=== What is expected ===
Scan the records below, and wherever a line has the word "diffraction", pull it out.

=== Information provided ===
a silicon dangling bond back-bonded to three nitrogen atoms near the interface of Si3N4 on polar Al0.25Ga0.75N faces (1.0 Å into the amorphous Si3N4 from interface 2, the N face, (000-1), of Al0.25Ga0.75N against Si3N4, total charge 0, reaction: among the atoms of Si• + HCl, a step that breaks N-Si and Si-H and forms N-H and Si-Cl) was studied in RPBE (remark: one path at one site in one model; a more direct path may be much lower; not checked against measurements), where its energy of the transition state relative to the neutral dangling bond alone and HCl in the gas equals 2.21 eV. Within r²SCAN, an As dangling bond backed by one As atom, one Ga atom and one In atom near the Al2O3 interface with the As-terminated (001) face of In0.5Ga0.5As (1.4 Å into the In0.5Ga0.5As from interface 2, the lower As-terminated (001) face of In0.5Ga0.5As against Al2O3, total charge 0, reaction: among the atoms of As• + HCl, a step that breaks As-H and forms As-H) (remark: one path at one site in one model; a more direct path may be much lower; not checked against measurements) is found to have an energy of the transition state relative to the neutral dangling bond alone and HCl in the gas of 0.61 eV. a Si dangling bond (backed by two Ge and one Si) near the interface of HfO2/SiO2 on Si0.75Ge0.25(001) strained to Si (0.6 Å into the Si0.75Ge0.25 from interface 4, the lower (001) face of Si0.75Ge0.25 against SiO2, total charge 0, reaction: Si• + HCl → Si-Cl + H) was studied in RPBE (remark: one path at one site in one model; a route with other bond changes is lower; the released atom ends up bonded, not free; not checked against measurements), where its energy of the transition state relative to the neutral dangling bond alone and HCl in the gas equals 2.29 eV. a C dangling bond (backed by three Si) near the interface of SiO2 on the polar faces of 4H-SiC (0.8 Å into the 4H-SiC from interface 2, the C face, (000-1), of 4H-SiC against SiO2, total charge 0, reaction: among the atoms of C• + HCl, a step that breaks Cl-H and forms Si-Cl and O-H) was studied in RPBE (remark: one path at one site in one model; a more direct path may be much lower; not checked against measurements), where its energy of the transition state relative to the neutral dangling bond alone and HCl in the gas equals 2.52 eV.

* * *

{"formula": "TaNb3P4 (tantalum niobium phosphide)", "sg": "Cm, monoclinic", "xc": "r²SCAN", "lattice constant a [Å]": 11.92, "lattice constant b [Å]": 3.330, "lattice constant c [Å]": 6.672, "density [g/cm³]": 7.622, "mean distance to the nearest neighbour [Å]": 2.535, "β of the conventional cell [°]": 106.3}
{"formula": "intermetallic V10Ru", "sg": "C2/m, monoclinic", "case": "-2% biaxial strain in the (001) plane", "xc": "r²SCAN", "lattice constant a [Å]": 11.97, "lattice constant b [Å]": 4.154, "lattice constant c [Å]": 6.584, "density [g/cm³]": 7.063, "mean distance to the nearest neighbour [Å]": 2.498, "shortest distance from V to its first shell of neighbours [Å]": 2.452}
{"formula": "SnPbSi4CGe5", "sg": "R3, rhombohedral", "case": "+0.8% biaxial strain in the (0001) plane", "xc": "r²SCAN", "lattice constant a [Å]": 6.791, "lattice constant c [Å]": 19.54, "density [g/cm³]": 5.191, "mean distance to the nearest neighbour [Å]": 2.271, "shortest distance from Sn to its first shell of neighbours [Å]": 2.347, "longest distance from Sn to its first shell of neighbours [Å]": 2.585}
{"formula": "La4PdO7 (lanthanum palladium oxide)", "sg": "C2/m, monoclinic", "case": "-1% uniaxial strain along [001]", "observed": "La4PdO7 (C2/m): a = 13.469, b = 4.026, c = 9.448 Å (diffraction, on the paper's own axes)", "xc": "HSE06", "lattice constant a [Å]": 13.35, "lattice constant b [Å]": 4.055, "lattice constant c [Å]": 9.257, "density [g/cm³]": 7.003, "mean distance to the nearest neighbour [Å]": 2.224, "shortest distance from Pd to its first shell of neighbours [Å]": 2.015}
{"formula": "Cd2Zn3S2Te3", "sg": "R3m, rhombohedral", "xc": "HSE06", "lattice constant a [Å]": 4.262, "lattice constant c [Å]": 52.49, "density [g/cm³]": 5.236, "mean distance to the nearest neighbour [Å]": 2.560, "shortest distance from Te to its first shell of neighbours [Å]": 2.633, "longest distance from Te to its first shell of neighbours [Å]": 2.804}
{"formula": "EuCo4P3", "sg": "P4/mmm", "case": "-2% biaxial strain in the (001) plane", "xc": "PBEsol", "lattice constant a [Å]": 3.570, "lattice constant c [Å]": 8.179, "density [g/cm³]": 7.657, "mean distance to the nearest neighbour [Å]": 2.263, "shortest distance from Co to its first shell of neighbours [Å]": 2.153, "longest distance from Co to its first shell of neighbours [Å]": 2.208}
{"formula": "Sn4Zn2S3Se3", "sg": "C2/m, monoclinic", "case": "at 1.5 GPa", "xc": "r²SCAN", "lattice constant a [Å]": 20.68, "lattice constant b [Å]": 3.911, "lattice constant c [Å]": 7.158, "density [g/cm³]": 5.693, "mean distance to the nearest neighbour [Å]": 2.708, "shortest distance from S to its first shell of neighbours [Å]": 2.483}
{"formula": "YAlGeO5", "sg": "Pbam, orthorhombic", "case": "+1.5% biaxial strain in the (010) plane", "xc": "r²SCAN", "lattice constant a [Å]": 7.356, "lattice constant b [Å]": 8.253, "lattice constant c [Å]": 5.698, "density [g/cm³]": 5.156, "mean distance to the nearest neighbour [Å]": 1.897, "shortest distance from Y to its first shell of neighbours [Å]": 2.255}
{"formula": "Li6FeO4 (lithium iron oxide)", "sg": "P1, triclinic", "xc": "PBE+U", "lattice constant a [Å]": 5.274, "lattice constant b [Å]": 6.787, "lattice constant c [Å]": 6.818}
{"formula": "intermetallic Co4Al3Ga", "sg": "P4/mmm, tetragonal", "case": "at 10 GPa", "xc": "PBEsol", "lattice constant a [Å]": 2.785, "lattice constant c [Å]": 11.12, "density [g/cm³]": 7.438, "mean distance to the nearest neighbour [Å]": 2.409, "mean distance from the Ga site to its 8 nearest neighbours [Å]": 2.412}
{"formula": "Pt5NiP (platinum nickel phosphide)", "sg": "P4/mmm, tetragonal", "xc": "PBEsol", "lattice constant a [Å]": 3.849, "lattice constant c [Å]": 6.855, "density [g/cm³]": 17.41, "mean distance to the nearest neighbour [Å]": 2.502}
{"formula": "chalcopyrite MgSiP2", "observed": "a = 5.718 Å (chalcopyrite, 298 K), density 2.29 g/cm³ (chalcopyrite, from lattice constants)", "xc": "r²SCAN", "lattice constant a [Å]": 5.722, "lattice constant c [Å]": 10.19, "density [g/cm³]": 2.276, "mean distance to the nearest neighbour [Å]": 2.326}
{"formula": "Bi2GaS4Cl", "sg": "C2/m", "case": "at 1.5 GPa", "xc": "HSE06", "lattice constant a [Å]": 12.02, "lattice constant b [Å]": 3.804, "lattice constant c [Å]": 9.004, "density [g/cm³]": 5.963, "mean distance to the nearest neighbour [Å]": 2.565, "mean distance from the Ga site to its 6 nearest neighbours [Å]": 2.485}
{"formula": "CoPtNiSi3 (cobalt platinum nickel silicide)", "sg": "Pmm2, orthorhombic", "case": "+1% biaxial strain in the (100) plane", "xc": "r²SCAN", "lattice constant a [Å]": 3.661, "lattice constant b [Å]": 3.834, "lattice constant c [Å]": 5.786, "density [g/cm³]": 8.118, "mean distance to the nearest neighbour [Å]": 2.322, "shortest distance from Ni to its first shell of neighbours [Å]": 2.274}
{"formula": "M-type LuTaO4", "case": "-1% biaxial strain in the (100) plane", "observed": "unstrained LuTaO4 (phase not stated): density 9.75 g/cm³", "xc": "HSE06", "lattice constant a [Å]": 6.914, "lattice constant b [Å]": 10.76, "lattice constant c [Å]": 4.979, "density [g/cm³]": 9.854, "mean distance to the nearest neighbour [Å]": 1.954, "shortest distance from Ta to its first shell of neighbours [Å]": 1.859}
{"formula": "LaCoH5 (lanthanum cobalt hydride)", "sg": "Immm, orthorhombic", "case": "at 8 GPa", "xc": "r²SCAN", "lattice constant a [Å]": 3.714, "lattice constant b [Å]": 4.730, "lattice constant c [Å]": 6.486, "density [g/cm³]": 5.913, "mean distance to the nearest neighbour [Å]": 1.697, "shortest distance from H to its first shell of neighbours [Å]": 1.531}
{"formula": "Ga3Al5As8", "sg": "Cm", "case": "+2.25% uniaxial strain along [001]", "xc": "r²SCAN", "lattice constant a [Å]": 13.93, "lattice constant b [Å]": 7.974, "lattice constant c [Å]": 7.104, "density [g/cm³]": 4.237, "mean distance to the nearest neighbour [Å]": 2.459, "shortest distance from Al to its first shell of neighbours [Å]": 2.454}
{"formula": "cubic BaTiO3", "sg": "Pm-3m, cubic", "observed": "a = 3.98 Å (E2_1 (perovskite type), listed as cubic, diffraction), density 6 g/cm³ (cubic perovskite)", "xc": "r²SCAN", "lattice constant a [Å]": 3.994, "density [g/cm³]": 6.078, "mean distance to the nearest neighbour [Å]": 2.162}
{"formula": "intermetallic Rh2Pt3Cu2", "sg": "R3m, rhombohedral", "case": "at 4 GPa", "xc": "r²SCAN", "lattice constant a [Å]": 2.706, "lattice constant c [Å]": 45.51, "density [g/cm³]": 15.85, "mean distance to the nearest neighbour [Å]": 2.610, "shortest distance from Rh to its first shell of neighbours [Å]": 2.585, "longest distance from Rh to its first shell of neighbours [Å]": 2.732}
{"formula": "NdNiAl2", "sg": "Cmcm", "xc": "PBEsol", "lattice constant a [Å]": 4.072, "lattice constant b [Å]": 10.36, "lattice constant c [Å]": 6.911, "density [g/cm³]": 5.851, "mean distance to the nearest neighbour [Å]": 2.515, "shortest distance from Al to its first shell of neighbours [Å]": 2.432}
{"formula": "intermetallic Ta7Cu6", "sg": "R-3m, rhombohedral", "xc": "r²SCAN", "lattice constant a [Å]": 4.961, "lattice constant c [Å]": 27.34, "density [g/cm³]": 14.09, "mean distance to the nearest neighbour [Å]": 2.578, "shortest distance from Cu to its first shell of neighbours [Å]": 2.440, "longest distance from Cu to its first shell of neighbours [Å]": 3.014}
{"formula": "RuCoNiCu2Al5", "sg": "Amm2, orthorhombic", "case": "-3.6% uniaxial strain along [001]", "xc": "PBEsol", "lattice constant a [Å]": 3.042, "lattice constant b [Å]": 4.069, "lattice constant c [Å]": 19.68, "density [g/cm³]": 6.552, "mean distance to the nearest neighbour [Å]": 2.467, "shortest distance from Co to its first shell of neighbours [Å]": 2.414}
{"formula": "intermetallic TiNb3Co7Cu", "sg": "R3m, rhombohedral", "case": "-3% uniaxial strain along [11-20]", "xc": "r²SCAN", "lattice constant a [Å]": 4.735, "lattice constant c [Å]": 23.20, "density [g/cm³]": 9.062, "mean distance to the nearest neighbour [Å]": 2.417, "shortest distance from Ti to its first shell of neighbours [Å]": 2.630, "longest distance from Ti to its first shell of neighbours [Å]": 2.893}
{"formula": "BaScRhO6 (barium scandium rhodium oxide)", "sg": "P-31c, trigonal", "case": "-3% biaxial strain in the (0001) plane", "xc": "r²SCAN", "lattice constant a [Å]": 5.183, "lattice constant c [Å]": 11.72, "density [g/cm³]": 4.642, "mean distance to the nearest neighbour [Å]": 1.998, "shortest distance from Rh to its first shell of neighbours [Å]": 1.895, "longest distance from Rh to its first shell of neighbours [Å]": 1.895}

=== Task result ===
{"formula": "La4PdO7 (lanthanum palladium oxide)", "sg": "C2/m, monoclinic", "case": "-1% uniaxial strain along [001]", "observed": "La4PdO7 (C2/m): a = 13.469, b = 4.026, c = 9.448 Å (diffraction, on the paper's own axes)", "xc": "HSE06", "lattice constant a [Å]": 13.35, "lattice constant b [Å]": 4.055, "lattice constant c [Å]": 9.257, "density [g/cm³]": 7.003, "mean distance to the nearest neighbour [Å]": 2.224, "shortest distance from Pd to its first shell of neighbours [Å]": 2.015}
{"formula": "cubic BaTiO3", "sg": "Pm-3m, cubic", "observed": "a = 3.98 Å (E2_1 (perovskite type), listed as cubic, diffraction), density 6 g/cm³ (cubic perovskite)", "xc": "r²SCAN", "lattice constant a [Å]": 3.994, "density [g/cm³]": 6.078, "mean distance to the nearest neighbour [Å]": 2.162}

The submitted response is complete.